= TASK REQUIREMENTS =
In the listing below, the lines starting with the line with "r²SCAN+rVV10 | 660 | 36 |" and going on through the line with "Re₃B on top" are to be reproduced exactly, and only those.
- - -
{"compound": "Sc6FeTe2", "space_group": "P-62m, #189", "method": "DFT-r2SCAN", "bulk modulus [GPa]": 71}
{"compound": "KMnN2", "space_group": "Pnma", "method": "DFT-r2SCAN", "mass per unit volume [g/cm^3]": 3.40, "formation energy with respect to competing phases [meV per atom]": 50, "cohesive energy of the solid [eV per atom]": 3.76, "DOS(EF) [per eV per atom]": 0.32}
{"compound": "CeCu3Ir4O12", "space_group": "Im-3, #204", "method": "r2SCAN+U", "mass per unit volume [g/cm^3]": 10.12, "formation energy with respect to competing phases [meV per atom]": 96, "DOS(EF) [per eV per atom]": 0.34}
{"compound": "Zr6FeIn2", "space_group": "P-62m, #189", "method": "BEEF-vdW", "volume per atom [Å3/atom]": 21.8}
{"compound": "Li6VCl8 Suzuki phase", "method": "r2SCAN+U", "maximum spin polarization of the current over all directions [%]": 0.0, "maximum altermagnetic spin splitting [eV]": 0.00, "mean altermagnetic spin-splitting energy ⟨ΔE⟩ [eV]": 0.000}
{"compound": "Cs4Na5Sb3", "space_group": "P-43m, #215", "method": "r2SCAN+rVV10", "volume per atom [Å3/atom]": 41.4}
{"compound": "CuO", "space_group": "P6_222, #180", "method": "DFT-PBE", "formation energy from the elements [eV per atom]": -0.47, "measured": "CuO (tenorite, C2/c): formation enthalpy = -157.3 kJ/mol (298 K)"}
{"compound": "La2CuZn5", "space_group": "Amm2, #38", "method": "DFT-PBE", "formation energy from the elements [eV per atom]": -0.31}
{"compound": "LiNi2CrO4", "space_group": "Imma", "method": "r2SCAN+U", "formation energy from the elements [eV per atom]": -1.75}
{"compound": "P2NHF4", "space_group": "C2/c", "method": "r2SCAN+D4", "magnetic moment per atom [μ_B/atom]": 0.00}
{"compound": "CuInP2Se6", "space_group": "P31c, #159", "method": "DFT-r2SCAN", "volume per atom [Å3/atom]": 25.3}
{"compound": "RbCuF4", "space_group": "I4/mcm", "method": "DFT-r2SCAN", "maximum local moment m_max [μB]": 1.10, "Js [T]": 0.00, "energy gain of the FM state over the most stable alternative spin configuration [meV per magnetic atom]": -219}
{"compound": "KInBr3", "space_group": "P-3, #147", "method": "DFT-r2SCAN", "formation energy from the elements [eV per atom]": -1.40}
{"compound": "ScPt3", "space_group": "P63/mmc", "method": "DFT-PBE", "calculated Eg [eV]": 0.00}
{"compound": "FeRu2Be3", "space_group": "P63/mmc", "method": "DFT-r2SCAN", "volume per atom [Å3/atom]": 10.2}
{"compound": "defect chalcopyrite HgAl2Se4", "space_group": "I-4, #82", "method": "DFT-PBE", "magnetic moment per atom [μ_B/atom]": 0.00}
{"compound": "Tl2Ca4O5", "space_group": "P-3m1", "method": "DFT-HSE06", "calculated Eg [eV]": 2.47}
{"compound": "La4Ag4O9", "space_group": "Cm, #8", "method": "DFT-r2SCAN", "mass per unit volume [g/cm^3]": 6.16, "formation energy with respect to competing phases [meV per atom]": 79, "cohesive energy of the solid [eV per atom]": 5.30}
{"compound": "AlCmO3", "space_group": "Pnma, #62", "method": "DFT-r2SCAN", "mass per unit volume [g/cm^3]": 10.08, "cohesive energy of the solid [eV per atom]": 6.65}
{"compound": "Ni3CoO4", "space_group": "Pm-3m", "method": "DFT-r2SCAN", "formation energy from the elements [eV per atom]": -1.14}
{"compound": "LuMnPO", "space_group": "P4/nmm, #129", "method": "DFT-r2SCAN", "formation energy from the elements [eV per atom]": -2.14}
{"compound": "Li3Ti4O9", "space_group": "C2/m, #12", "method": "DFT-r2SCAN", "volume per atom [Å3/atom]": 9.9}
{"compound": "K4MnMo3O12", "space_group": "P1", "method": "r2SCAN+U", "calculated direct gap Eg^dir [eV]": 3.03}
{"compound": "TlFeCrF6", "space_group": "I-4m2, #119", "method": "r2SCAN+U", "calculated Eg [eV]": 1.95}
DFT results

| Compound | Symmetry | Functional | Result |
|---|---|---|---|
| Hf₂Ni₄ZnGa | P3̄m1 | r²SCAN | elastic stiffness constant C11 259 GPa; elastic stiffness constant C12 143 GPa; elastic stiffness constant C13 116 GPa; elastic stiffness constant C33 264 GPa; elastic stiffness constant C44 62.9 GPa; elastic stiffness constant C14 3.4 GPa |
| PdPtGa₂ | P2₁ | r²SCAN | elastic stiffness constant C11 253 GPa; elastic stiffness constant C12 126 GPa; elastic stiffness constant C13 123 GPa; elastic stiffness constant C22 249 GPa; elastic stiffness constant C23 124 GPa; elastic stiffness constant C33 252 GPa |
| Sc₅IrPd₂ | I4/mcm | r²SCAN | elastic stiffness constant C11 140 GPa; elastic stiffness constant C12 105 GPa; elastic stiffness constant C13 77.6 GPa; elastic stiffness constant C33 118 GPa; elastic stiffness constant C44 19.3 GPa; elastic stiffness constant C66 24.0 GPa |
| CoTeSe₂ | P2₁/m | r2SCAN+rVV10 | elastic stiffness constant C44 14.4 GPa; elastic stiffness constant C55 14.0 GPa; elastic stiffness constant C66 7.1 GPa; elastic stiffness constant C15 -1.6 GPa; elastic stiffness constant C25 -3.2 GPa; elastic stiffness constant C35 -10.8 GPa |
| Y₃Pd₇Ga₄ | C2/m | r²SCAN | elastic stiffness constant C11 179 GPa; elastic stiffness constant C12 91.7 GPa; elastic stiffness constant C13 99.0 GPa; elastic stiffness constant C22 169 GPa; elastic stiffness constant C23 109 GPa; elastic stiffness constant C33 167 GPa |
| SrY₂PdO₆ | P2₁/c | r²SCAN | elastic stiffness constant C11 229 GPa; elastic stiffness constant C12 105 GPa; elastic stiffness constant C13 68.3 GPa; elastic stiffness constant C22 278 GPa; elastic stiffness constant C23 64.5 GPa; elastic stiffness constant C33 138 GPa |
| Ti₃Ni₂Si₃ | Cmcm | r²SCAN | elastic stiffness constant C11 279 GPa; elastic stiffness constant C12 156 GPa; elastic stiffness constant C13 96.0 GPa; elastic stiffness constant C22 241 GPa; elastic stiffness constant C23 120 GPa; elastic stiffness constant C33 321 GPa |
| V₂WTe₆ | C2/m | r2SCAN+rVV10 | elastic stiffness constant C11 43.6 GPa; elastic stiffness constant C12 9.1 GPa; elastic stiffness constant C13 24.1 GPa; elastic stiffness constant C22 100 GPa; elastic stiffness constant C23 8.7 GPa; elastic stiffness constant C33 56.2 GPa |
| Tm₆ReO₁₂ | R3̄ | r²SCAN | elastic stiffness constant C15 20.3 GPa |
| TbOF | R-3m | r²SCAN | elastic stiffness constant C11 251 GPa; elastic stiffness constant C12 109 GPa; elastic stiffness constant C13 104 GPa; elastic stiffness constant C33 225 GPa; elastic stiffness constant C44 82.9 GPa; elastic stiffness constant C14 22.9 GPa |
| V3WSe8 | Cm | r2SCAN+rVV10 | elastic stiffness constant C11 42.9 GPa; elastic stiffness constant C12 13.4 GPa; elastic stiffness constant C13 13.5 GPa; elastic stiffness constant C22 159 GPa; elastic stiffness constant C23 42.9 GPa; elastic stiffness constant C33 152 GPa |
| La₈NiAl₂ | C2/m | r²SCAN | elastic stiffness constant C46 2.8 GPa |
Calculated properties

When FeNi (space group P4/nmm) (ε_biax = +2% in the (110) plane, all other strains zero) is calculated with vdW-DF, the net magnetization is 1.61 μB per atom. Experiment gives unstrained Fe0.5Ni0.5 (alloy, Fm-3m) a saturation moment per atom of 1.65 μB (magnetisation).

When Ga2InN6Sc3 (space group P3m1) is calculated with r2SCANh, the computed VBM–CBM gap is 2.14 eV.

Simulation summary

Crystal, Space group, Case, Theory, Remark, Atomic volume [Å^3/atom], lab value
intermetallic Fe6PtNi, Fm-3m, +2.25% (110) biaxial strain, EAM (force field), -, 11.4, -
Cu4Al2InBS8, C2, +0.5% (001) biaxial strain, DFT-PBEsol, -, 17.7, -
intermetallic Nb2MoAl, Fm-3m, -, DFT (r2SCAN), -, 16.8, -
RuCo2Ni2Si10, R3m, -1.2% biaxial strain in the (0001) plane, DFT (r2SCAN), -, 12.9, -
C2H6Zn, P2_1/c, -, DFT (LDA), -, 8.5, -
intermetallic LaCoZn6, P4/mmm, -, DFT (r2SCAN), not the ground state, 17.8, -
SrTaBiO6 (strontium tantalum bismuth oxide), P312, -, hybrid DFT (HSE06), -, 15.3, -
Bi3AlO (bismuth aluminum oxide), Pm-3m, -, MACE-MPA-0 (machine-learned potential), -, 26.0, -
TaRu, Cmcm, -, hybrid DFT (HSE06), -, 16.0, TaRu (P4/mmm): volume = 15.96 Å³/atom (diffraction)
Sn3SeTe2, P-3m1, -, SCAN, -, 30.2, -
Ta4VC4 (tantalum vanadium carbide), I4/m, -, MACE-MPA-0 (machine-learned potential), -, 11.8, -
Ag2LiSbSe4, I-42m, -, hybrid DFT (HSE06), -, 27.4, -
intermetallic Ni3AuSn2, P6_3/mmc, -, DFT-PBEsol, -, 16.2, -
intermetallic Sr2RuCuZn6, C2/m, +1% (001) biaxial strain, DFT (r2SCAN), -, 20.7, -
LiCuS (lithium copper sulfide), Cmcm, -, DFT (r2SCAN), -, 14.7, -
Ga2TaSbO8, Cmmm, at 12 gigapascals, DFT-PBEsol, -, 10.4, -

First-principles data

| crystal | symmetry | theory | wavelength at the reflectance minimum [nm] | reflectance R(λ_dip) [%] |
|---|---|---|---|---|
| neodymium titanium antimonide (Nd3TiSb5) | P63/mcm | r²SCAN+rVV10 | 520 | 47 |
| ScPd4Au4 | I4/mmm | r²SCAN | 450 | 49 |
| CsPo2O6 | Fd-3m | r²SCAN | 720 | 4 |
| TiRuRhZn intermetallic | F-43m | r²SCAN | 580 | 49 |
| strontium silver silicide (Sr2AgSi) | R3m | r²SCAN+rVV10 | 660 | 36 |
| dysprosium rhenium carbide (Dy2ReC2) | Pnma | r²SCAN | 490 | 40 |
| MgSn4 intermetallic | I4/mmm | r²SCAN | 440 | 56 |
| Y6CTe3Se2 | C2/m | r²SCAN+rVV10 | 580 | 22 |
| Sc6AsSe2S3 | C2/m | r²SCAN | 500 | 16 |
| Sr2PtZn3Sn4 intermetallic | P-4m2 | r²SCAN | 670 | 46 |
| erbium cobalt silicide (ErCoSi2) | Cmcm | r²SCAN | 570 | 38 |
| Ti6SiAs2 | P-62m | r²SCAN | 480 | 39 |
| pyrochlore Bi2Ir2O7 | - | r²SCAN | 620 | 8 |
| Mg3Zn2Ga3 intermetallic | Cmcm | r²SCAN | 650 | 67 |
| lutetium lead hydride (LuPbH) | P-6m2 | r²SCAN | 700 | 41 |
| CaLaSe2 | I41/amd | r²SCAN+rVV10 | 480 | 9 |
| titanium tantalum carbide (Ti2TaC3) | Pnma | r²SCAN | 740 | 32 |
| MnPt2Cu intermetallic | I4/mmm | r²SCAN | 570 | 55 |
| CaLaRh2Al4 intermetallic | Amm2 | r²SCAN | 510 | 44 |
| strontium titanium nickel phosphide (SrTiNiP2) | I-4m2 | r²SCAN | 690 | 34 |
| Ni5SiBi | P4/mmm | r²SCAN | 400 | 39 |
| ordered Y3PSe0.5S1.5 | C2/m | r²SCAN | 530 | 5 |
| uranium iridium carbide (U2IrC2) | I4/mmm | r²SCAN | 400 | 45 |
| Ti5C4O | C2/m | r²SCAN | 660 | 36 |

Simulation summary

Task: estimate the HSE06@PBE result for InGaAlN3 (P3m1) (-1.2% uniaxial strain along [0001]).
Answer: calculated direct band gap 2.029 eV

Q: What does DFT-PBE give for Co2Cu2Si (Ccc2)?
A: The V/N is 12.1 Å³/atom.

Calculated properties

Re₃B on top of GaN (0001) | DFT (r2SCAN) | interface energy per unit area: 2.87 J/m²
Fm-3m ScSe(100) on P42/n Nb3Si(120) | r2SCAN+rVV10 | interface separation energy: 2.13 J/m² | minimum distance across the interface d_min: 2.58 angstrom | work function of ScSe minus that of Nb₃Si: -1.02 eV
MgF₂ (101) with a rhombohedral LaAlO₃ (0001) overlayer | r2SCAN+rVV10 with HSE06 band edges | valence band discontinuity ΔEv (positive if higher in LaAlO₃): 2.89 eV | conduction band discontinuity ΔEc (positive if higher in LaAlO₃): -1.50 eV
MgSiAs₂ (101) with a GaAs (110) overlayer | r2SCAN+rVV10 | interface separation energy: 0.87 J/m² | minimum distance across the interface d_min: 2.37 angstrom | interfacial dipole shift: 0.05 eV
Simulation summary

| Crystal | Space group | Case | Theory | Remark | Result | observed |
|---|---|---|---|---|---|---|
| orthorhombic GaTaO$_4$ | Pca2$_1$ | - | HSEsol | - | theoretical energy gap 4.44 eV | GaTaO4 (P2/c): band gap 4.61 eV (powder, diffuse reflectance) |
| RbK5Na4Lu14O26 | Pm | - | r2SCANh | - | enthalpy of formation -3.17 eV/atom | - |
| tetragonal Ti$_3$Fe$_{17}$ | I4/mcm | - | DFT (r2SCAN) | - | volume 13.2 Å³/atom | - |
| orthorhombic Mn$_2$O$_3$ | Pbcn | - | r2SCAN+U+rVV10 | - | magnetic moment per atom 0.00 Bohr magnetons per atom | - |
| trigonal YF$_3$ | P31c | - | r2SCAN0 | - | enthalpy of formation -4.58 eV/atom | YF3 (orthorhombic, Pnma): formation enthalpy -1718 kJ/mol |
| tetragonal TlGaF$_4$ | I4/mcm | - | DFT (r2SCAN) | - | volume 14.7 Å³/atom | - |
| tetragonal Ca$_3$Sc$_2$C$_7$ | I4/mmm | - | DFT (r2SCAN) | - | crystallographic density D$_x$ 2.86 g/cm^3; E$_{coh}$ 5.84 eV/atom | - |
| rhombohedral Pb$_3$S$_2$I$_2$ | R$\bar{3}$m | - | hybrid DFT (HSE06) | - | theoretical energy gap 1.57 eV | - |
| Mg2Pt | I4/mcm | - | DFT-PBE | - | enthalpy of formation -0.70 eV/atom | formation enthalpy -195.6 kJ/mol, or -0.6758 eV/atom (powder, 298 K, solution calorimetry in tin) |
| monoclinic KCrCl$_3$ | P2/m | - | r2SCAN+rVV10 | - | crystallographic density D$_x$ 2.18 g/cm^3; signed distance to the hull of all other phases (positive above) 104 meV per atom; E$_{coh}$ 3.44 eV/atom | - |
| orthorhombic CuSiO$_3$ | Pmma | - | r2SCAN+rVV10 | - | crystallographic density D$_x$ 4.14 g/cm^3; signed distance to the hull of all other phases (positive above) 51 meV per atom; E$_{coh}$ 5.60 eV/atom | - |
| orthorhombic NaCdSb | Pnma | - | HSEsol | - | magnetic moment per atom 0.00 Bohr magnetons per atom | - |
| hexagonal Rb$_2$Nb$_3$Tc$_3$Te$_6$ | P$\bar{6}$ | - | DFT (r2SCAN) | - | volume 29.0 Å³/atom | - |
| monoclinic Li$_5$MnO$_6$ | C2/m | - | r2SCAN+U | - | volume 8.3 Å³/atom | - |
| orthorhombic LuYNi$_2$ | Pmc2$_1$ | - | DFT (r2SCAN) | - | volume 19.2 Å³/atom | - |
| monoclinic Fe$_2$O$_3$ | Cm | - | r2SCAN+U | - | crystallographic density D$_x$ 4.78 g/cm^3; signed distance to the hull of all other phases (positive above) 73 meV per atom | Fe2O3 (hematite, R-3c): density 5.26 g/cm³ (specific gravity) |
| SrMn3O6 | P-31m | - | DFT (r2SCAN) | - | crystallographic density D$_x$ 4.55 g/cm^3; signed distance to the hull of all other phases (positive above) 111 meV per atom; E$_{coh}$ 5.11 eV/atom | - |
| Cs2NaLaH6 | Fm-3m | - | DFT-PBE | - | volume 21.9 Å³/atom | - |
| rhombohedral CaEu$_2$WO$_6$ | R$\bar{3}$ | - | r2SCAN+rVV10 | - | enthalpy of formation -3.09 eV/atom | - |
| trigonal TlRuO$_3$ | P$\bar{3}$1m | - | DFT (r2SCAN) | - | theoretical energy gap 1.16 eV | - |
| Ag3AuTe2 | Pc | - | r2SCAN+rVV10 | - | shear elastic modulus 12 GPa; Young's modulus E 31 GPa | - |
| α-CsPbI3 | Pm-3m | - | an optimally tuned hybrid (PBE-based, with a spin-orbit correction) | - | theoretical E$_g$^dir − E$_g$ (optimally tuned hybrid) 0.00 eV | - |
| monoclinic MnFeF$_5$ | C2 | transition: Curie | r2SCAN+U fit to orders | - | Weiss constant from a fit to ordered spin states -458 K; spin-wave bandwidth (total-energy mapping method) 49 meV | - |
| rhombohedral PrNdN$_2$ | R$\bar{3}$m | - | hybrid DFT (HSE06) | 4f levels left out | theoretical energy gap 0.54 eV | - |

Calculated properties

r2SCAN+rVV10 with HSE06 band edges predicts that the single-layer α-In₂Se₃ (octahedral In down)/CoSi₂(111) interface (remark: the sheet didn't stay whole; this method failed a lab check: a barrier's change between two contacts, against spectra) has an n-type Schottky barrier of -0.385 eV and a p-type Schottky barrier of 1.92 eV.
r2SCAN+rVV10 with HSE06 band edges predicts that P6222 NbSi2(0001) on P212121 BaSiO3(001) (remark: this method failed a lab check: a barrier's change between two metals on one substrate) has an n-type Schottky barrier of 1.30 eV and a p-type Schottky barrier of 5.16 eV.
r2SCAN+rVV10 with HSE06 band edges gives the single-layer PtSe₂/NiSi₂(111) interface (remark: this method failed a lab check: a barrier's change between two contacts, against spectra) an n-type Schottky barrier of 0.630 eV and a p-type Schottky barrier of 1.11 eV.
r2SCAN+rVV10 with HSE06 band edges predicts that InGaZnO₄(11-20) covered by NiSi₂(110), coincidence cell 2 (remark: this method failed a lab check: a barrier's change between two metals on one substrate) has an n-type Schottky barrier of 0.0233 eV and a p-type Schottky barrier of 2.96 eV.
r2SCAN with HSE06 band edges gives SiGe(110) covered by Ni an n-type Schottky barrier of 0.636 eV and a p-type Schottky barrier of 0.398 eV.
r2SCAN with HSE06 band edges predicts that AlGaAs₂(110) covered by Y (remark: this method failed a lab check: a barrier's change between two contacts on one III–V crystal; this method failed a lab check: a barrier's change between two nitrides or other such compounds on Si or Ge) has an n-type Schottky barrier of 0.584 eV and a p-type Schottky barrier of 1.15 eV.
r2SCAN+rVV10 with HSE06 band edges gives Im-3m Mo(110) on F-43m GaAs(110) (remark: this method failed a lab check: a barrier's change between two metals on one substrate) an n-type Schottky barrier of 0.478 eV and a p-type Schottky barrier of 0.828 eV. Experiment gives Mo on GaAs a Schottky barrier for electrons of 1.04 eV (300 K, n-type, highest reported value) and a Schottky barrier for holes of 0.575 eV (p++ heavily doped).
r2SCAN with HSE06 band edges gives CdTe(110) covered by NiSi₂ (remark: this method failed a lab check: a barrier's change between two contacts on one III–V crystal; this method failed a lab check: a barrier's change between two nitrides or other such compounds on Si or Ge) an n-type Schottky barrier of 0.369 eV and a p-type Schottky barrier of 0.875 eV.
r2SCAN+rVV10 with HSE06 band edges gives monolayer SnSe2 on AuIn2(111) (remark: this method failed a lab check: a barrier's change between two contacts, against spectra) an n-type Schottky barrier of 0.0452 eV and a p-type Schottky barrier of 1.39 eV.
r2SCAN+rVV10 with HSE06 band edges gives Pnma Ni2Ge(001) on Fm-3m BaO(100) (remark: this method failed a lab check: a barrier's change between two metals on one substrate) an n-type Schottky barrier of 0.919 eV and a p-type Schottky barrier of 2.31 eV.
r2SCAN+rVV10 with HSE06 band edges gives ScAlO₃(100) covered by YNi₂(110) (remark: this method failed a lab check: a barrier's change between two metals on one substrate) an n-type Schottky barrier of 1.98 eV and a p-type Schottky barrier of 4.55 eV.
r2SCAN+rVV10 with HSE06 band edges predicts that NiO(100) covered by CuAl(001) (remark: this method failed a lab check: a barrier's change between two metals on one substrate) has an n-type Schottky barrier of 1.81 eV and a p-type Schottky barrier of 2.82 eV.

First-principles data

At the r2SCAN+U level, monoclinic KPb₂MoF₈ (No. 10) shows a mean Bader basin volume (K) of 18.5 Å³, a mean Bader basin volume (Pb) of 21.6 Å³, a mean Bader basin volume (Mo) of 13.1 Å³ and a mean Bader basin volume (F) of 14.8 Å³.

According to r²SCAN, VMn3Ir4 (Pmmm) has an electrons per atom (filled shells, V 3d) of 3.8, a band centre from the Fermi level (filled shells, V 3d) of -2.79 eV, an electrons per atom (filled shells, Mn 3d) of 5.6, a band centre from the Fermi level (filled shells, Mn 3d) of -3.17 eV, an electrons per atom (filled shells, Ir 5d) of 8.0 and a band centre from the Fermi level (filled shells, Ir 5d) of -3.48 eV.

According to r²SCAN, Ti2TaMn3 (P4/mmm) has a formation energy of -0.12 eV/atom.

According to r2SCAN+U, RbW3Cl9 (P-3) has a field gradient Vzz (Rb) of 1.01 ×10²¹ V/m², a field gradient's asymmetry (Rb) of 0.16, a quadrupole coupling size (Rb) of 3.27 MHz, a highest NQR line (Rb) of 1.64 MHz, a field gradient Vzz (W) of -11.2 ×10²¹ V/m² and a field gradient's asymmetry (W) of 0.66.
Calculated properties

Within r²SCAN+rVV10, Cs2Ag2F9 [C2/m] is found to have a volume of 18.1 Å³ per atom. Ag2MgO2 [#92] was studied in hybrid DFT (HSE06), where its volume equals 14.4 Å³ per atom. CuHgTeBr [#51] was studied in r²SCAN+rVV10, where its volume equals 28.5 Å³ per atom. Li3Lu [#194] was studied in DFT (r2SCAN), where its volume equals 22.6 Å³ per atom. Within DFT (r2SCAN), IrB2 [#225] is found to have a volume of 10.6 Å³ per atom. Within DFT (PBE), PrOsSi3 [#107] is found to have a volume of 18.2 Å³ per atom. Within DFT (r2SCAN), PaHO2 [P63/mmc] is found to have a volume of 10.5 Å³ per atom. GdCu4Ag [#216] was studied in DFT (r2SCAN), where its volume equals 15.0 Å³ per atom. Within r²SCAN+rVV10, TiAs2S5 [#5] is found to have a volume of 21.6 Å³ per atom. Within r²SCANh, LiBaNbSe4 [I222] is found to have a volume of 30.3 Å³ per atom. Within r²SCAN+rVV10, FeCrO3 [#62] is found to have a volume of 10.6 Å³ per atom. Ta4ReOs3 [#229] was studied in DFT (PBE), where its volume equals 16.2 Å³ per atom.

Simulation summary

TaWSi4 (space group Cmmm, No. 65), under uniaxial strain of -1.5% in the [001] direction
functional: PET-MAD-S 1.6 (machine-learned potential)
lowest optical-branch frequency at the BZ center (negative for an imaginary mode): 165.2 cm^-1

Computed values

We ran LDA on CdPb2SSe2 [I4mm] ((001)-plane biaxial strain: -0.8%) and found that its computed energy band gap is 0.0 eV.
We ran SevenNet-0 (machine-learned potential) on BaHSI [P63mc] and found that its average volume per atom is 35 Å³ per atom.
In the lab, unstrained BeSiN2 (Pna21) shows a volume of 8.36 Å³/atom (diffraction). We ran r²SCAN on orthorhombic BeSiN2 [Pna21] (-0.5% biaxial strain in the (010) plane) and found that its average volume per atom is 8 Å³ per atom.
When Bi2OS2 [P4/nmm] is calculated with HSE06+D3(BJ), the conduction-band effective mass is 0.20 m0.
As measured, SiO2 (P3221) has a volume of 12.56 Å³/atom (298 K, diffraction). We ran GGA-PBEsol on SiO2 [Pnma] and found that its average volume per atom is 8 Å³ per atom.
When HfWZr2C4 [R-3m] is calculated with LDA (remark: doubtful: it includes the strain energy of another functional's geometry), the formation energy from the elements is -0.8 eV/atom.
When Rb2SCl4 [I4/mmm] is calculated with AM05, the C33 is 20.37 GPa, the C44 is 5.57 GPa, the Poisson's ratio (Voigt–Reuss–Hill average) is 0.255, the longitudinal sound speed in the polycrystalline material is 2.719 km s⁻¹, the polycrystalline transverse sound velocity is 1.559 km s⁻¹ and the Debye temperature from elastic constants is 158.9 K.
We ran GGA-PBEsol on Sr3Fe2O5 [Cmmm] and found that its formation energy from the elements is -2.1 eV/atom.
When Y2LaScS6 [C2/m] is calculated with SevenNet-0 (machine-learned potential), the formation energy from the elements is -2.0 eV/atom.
- - -
= RESPONSE =
| strontium silver silicide (Sr2AgSi) | R3m | r²SCAN+rVV10 | 660 | 36 |
| dysprosium rhenium carbide (Dy2ReC2) | Pnma | r²SCAN | 490 | 40 |
| MgSn4 intermetallic | I4/mmm | r²SCAN | 440 | 56 |
| Y6CTe3Se2 | C2/m | r²SCAN+rVV10 | 580 | 22 |
| Sc6AsSe2S3 | C2/m | r²SCAN | 500 | 16 |
| Sr2PtZn3Sn4 intermetallic | P-4m2 | r²SCAN | 670 | 46 |
| erbium cobalt silicide (ErCoSi2) | Cmcm | r²SCAN | 570 | 38 |
| Ti6SiAs2 | P-62m | r²SCAN | 480 | 39 |
| pyrochlore Bi2Ir2O7 | - | r²SCAN | 620 | 8 |
| Mg3Zn2Ga3 intermetallic | Cmcm | r²SCAN | 650 | 67 |
| lutetium lead hydride (LuPbH) | P-6m2 | r²SCAN | 700 | 41 |
| CaLaSe2 | I41/amd | r²SCAN+rVV10 | 480 | 9 |
| titanium tantalum carbide (Ti2TaC3) | Pnma | r²SCAN | 740 | 32 |
| MnPt2Cu intermetallic | I4/mmm | r²SCAN | 570 | 55 |
| CaLaRh2Al4 intermetallic | Amm2 | r²SCAN | 510 | 44 |
| strontium titanium nickel phosphide (SrTiNiP2) | I-4m2 | r²SCAN | 690 | 34 |
| Ni5SiBi | P4/mmm | r²SCAN | 400 | 39 |
| ordered Y3PSe0.5S1.5 | C2/m | r²SCAN | 530 | 5 |
| uranium iridium carbide (U2IrC2) | I4/mmm | r²SCAN | 400 | 45 |
| Ti5C4O | C2/m | r²SCAN | 660 | 36 |

Simulation summary

Task: estimate the HSE06@PBE result for InGaAlN3 (P3m1) (-1.2% uniaxial strain along [0001]).
Answer: calculated direct band gap 2.029 eV

Q: What does DFT-PBE give for Co2Cu2Si (Ccc2)?
A: The V/N is 12.1 Å³/atom.

Calculated properties

Re₃B on top of GaN (0001) | DFT (r2SCAN) | interface energy per unit area: 2.87 J/m²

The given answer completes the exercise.